For each statement, answer yes or no according to whether it agrees with the message exchange about Xindice below, and quote exactly the words that decide it: 1. The collection consists of about 800 documents. 2. Xindice already supports full text indexing. 3. Queries using contains() will always result in a collection scan.

*Selected passage*.
.....

On Wednesday, May 8, 2002, at 01:04 PM, [EMAIL PROTECTED] wrote:
We have a collection of about 800 documents each about 5 Kb in size. Upon indexing using the wildcard index, Xindice retrieves queries' using the Contains function in about 45-60 seconds, which is unacceptable by Internet standards. Is there a way to improve on this performance? We have tried indexing all elements, all attributes as well as specific elements only, with no success. Also, is there a way to delete an index (other than to delete and then recreate the collection)? We know from experience that Oracle retrieved similar queries using the Contains clause with 100 times more XML documents stored in CLOBS in less than 15 seconds using Oracle Intermedia.
Even if Xindice supported full text indexing, which it doesn't yet, contains() queries will *always* result in a collection scan because contains() is not a full text function, but rather, a substring function which requires all text to be scanned. Xindice is *not* a search engine, and though at some point we'll support searches on semi-structured data, for now you're better off just using grep if all you're doing is contains searches.

.....

*Data for analysis*.
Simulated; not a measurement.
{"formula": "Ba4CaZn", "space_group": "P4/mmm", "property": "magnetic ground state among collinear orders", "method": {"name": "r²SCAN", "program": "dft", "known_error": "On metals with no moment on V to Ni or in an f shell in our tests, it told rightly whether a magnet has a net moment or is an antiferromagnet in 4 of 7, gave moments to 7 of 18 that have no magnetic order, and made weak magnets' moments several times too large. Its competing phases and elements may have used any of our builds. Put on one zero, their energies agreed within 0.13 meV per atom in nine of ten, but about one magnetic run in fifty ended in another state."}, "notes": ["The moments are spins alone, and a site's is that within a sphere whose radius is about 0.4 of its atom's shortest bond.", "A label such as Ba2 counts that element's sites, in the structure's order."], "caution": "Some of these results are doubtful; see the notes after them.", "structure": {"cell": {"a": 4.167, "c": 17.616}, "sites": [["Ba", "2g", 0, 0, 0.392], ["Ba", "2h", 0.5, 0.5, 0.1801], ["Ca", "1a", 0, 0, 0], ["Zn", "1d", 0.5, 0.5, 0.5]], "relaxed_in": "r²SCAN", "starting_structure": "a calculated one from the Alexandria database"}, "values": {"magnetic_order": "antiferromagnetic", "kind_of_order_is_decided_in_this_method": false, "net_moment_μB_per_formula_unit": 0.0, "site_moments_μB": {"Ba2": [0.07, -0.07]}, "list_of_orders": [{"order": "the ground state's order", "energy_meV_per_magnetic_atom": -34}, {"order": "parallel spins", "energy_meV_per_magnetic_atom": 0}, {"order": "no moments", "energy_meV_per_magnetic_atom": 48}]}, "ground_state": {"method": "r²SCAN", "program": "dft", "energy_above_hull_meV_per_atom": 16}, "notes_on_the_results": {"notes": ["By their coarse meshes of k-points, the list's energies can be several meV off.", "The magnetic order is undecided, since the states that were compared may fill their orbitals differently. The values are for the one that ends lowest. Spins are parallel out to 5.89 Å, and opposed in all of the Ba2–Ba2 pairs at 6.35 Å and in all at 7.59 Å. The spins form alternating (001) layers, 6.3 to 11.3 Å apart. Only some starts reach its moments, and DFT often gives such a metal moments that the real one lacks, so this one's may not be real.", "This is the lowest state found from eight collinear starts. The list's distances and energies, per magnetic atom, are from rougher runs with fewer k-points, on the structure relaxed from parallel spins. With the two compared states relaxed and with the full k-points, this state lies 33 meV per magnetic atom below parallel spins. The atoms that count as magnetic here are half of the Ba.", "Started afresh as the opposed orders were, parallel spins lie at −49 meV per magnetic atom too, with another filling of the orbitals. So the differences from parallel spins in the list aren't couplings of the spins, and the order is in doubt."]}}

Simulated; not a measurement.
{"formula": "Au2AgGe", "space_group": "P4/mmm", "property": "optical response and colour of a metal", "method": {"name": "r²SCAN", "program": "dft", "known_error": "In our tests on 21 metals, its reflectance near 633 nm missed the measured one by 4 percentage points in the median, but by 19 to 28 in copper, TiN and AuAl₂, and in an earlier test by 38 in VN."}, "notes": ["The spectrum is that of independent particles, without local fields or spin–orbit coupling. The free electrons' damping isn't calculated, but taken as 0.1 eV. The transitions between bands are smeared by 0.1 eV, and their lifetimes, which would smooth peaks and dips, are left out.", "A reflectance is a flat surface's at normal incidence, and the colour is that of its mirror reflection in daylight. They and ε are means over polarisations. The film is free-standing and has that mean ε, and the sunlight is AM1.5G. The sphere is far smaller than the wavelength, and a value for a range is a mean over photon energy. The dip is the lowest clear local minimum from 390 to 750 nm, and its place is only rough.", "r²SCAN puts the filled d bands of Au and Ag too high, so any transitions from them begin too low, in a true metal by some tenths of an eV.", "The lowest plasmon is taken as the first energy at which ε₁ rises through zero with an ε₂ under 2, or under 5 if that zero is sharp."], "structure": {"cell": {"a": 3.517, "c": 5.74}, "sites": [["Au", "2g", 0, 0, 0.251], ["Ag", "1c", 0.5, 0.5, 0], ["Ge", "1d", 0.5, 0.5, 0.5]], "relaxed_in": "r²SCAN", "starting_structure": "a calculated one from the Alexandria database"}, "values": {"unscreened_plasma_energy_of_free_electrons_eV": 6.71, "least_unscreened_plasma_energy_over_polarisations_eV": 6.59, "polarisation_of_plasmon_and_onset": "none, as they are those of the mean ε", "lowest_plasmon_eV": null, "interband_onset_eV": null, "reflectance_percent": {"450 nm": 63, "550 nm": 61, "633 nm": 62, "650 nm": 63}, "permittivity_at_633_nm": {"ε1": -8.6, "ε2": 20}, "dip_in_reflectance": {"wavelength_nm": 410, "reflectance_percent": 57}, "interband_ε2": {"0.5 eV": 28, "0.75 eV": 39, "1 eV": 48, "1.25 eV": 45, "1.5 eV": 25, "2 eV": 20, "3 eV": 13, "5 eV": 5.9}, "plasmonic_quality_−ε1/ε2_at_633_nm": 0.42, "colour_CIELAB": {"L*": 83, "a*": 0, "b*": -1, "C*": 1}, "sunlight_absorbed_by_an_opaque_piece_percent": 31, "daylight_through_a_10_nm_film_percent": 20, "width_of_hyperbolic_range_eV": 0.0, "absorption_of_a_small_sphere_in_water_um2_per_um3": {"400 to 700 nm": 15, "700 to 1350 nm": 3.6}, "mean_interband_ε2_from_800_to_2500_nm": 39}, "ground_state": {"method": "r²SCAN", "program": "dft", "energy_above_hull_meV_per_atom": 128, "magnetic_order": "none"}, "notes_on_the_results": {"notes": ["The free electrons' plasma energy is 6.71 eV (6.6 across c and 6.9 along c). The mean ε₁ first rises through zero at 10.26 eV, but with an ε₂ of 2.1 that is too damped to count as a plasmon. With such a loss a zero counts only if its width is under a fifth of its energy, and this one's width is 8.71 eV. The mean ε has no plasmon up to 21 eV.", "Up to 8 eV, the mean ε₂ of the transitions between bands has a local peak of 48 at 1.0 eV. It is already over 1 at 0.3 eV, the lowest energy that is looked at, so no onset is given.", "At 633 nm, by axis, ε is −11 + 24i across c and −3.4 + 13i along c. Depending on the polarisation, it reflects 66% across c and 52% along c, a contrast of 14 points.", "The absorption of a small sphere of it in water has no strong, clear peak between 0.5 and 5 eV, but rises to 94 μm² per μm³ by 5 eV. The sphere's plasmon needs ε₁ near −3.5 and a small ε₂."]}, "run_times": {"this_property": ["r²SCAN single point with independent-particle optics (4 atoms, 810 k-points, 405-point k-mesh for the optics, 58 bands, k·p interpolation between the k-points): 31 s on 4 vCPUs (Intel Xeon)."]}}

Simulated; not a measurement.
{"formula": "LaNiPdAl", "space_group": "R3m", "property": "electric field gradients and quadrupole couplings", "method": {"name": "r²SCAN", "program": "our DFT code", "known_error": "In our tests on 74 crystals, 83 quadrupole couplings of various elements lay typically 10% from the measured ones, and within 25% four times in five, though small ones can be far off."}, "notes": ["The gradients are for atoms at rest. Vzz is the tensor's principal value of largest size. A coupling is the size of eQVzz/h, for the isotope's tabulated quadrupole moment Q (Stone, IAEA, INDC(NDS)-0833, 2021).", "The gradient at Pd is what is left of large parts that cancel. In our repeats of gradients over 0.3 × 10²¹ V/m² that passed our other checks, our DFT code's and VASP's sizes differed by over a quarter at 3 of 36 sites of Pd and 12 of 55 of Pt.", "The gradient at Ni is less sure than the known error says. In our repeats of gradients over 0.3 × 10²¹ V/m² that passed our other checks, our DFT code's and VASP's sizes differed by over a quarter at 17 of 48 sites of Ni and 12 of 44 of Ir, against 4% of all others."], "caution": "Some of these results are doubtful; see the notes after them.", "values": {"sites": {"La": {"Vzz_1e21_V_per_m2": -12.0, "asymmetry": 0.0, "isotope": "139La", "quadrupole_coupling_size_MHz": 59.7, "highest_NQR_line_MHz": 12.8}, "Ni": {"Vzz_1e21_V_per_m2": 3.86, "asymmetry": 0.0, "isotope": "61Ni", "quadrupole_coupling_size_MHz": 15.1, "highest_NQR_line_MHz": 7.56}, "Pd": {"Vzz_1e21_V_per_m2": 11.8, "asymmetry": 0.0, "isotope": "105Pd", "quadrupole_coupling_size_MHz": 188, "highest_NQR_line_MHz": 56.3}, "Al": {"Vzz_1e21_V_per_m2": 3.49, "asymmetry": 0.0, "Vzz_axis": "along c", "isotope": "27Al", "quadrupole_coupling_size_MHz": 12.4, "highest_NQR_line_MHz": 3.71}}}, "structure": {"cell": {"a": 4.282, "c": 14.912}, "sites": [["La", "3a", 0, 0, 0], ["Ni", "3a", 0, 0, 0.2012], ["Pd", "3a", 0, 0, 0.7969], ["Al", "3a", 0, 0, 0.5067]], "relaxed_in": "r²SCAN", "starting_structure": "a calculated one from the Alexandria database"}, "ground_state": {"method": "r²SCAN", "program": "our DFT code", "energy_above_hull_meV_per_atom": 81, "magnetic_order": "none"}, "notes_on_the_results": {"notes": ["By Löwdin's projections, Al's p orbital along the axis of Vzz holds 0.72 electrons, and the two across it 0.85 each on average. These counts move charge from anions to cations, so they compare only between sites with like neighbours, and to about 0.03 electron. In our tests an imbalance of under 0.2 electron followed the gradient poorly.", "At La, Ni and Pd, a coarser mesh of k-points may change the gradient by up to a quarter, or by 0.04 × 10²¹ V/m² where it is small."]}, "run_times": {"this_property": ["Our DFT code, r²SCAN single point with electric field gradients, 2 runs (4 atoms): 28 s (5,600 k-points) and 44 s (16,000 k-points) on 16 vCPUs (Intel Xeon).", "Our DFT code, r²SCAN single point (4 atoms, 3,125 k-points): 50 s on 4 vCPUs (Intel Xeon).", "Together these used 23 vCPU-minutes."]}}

.....

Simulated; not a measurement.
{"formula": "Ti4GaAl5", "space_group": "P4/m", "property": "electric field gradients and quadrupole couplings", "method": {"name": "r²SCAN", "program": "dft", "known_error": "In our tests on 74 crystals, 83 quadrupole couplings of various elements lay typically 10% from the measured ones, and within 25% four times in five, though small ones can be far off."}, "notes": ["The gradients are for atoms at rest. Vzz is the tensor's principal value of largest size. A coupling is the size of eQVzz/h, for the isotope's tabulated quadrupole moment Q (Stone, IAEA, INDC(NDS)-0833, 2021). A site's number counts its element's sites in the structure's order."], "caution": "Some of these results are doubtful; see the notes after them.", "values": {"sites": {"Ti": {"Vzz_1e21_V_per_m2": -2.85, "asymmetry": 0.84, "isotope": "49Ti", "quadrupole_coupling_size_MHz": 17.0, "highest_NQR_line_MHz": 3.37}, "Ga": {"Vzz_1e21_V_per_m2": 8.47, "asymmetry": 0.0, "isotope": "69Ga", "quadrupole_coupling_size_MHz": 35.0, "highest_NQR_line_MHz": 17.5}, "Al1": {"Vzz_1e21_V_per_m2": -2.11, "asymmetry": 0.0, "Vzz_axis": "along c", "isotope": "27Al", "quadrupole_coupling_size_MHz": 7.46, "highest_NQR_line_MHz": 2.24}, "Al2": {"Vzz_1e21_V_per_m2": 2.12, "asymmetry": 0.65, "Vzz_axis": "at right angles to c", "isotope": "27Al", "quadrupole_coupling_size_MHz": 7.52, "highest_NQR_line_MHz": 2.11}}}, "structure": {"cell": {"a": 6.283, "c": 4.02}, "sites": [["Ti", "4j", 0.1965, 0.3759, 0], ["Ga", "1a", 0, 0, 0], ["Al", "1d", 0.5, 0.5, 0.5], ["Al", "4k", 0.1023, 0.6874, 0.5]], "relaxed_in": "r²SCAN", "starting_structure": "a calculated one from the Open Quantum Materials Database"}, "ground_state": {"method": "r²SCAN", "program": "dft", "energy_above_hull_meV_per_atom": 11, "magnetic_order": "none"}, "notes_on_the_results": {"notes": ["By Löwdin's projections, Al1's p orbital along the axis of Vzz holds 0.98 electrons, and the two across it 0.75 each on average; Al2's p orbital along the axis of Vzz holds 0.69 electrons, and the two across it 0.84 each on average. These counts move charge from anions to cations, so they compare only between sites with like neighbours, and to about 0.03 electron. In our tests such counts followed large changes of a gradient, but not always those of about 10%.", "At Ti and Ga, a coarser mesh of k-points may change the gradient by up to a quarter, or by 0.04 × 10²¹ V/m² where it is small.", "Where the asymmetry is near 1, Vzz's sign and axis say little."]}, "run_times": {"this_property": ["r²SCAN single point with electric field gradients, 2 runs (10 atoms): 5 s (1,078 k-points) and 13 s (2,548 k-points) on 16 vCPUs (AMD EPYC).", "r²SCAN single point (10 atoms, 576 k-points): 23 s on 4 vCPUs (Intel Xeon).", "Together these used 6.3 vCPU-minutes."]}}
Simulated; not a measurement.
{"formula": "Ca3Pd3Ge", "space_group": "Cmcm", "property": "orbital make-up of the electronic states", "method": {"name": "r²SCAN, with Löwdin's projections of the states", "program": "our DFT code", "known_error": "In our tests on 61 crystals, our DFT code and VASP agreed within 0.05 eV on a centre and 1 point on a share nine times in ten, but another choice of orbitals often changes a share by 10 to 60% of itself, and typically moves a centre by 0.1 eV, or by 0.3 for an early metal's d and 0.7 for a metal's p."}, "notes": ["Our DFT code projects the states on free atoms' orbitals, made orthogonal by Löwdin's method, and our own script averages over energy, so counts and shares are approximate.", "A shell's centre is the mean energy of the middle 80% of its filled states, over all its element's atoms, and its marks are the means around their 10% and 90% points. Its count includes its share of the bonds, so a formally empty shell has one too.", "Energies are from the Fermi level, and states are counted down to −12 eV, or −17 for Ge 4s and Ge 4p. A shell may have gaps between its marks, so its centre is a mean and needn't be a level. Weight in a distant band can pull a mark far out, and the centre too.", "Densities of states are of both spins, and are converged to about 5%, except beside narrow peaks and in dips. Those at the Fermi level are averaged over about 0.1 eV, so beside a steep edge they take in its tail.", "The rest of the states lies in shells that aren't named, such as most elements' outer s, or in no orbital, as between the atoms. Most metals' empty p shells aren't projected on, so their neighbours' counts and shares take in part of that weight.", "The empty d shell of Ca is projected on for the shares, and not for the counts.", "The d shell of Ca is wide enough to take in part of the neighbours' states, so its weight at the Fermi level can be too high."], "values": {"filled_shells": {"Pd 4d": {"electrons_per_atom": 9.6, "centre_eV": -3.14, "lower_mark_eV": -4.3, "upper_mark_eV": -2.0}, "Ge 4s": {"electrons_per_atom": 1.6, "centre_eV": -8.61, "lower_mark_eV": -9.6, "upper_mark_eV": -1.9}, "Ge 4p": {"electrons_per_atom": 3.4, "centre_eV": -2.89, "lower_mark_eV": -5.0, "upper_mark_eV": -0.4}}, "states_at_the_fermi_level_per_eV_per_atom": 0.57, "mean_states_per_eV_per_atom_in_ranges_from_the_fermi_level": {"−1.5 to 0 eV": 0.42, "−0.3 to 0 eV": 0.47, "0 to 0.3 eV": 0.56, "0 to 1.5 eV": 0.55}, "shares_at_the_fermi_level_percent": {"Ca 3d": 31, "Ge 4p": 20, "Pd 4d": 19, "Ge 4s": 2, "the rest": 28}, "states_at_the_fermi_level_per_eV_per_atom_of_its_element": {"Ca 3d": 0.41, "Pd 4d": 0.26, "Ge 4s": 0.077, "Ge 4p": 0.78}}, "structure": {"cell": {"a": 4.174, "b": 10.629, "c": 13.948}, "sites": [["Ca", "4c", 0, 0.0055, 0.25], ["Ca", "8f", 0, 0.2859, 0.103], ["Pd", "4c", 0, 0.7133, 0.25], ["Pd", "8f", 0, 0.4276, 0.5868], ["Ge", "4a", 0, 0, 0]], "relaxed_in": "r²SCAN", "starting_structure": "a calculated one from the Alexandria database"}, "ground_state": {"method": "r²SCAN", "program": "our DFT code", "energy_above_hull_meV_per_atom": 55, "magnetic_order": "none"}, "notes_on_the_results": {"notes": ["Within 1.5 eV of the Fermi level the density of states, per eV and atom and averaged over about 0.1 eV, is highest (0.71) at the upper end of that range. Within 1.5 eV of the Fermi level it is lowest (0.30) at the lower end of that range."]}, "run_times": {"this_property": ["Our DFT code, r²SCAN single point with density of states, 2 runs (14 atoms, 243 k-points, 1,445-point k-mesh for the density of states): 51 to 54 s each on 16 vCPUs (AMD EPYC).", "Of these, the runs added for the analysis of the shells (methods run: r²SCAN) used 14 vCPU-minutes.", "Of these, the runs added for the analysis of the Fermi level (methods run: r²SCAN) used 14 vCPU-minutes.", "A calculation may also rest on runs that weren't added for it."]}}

.....

*Finished exercise*.
1. Yes: "a collection of about 800 documents"
2. No: "Even if Xindice supported full text indexing, which it doesn't yet"
3. Yes: "contains() queries will *always* result in a collection scan"